§ **Brief**
Find and copy every line in the records that includes the string "extinction".

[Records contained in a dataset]
####################

First-principles data

crystal	space group	system	functional	remark	result	expt.
orthorhombic Zr5Ge2Sb2	Cmce	-	r2SCAN+rVV10	-	least Grüneisen parameter of a zone-centre line above 50 cm⁻¹ -0.63; highest zone-centre line's Grüneisen parameter 1.39; highest Raman-active line's slope with pressure 3.77 cm⁻¹ per GPa; highest zone-centre line's slope with pressure 2.89 cm⁻¹ per GPa; highest vibration at Γ, without the longitudinal shift 246 cm⁻¹; bulk modulus under hydrostatic pressure 118 GPa	-
GdTl3	Pm-3m	-	DFT (r2SCAN)	-	formation energy -0.30 eV per atom	formation enthalpy -35.22 kcal/mol (AuCu3 type, 298 K, DTA)
hexagonal BaAs	P-62m	-	hybrid DFT (HSE06)	-	calculated least direct gap 1.11 eV	-
hexagonal Ni3Th7	P63mc	-	Meep, on r2SCAN	-	wire-grid extinction ratio at 365 nm 27.7 dB; wire-grid transmittance at 365 nm 69 %	-
Cu2InGaTe4	I-4	-	HSE06+D3	-	calculated band gap 1.42 eV	Cu2InGaTe4 (alloy, I-42d): band gap 1.27 eV (film, optical absorption)
monoclinic TiPb3O5	P21	-	DFT (r2SCAN)	-	lattice thermal conductivity in its best direction at 300 K by the Boltzmann equation in r2SCAN 1.29 W/(m K)	-
CdS	P63mc	-	DFT (r2SCAN)	-	volume 25.3 Å³ per atom	CdS (F-43m): volume 24.81 Å³/atom (diffraction)
Sr2Cu2ZrSe5	C2/m	gap: HSE06, wavelength: 589, thickness: 500	r2SCAN with independent particles and HSE06's gap, at long wavelengths	-	long-wave refractive index by independent particles 2.954; long-wave birefringence by independent particles 0.379	-
rhombohedral FeF3	R-3c	-	r2SCAN+U	-	magnetic moment 0.00 μB per atom	-
trigonal Pd2NaTe3	P-3m1	-	DFT (r2SCAN)	without spin-orbit coupling	calculated band gap 0.00 eV	-
HgTeO4	P2/c	-	Boltzmann equation in r2SCAN+rVV10	-	share of the lattice thermal conductivity that is tunnelling between modes at 300 K by the Boltzmann equation in r2SCAN 2.44 %; mean width of the phonons, as a share of their frequency, at 300 K by the Boltzmann equation in r2SCAN 1.48 %	-
Ba2HfTiO6	Fm-3m	-	HSE06, of the electrons alone, at long wavelengths	-	birefringence 0.000; refractive index 2.159	-
stolzite (WPbO4)	-	-	r2SCAN+rVV10	-	density 8.52 g/cm³; energy above competing phases -74 meV/atom; cohesive energy 5.92 eV/atom	density 8.24 g/cm³
orthorhombic SrGeSe2	Pmc21	-	strained cells' levels (r2SCAN, without spin-orbit coupling)	-	electrons' deformation potential 2.1 eV	-
hexagonal Mo3InSe3	P63/m	-	r2SCAN+rVV10	-	formation energy -0.50 eV per atom	-
monoclinic Pt3Sr3Si	C2/m	-	r2SCAN, from the optical spectrum	-	plasma energy of the free electrons 2.47 eV	-
orthorhombic Zn3K2SiAs4(010) surface	C222	-	DFT (r2SCAN)	-	ionization energy 1.96 eV	-
tetragonal GaZn2CuTe4	I-42m	-	Boltzmann equation in the hybrid HSE06	-	share of the lattice thermal conductivity that is tunnelling between modes at 300 K by the Boltzmann equation in HSE06 1.00 %; ratio of the best direction's lattice thermal conductivity to the worst's at 300 K by the Boltzmann equation in HSE06 1.05; lattice thermal conductivity in its worst direction at 300 K by the Boltzmann equation in HSE06 10.40 W/(m K); mean width of the phonons, as a share of their frequency, at 300 K by the Boltzmann equation in HSE06 1.10 %; mean lattice thermal conductivity at 300 K by the Boltzmann equation in HSE06 10.57 W/(m K); mean lattice thermal conductivity in HSE06 at 300 K in grains of 20 nm 2.19 W/(m K)	-
orthorhombic Sn5Cu6Y3	Immm	-	isotropic Eliashberg theory in r2SCAN	-	superconducting temperature by isotropic Eliashberg theory 0.0 K	-
LaBiO3	R3c	-	Boltzmann equation in r2SCAN+rVV10	-	share of the lattice thermal conductivity that is tunnelling between modes at 300 K by the Boltzmann equation in r2SCAN 14.90 %; ratio of the lattice thermal conductivity in r2SCAN with dispersion forces at 300 K in the best direction to that in the worst 1.08; lattice thermal conductivity in r2SCAN with dispersion forces at 300 K in the worst direction 2.60 W/(m K); mean width of the phonons, as a share of their frequency, in r2SCAN with dispersion forces at 300 K 4.3 %; mean lattice thermal conductivity at 300 K by the Boltzmann equation in r2SCAN 2.74 W/(m K)	-
tetragonal SnIn2Te	I-42d	-	DFT (r2SCAN)	-	magnetic moment 0.00 μB per atom	-
monoclinic ReZr5	C2/m	-	Meep, on r2SCAN	-	wire-grid extinction ratio at 193 nm 13.8 dB; wire-grid transmittance at 193 nm 32 %	-
tetragonal In3AgAs2S2	P-4m2	-	hybrid DFT (HSE06)	-	calculated band gap 0.68 eV	-
NbPt2	Immm	-	Eliashberg theory (on r2SCAN's linear response, with PBEsol's spin-orbit correction)	-	product of λ and the phonons' mean square energy in r2SCAN, with any correction for spin-orbit coupling 134 meV²; logarithmic mean energy of the phonons that couple 15.5 meV	-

####################

§ **Answer space**
hexagonal Ni3Th7	P63mc	-	Meep, on r2SCAN	-	wire-grid extinction ratio at 365 nm 27.7 dB; wire-grid transmittance at 365 nm 69 %	-
monoclinic ReZr5	C2/m	-	Meep, on r2SCAN	-	wire-grid extinction ratio at 193 nm 13.8 dB; wire-grid transmittance at 193 nm 32 %	-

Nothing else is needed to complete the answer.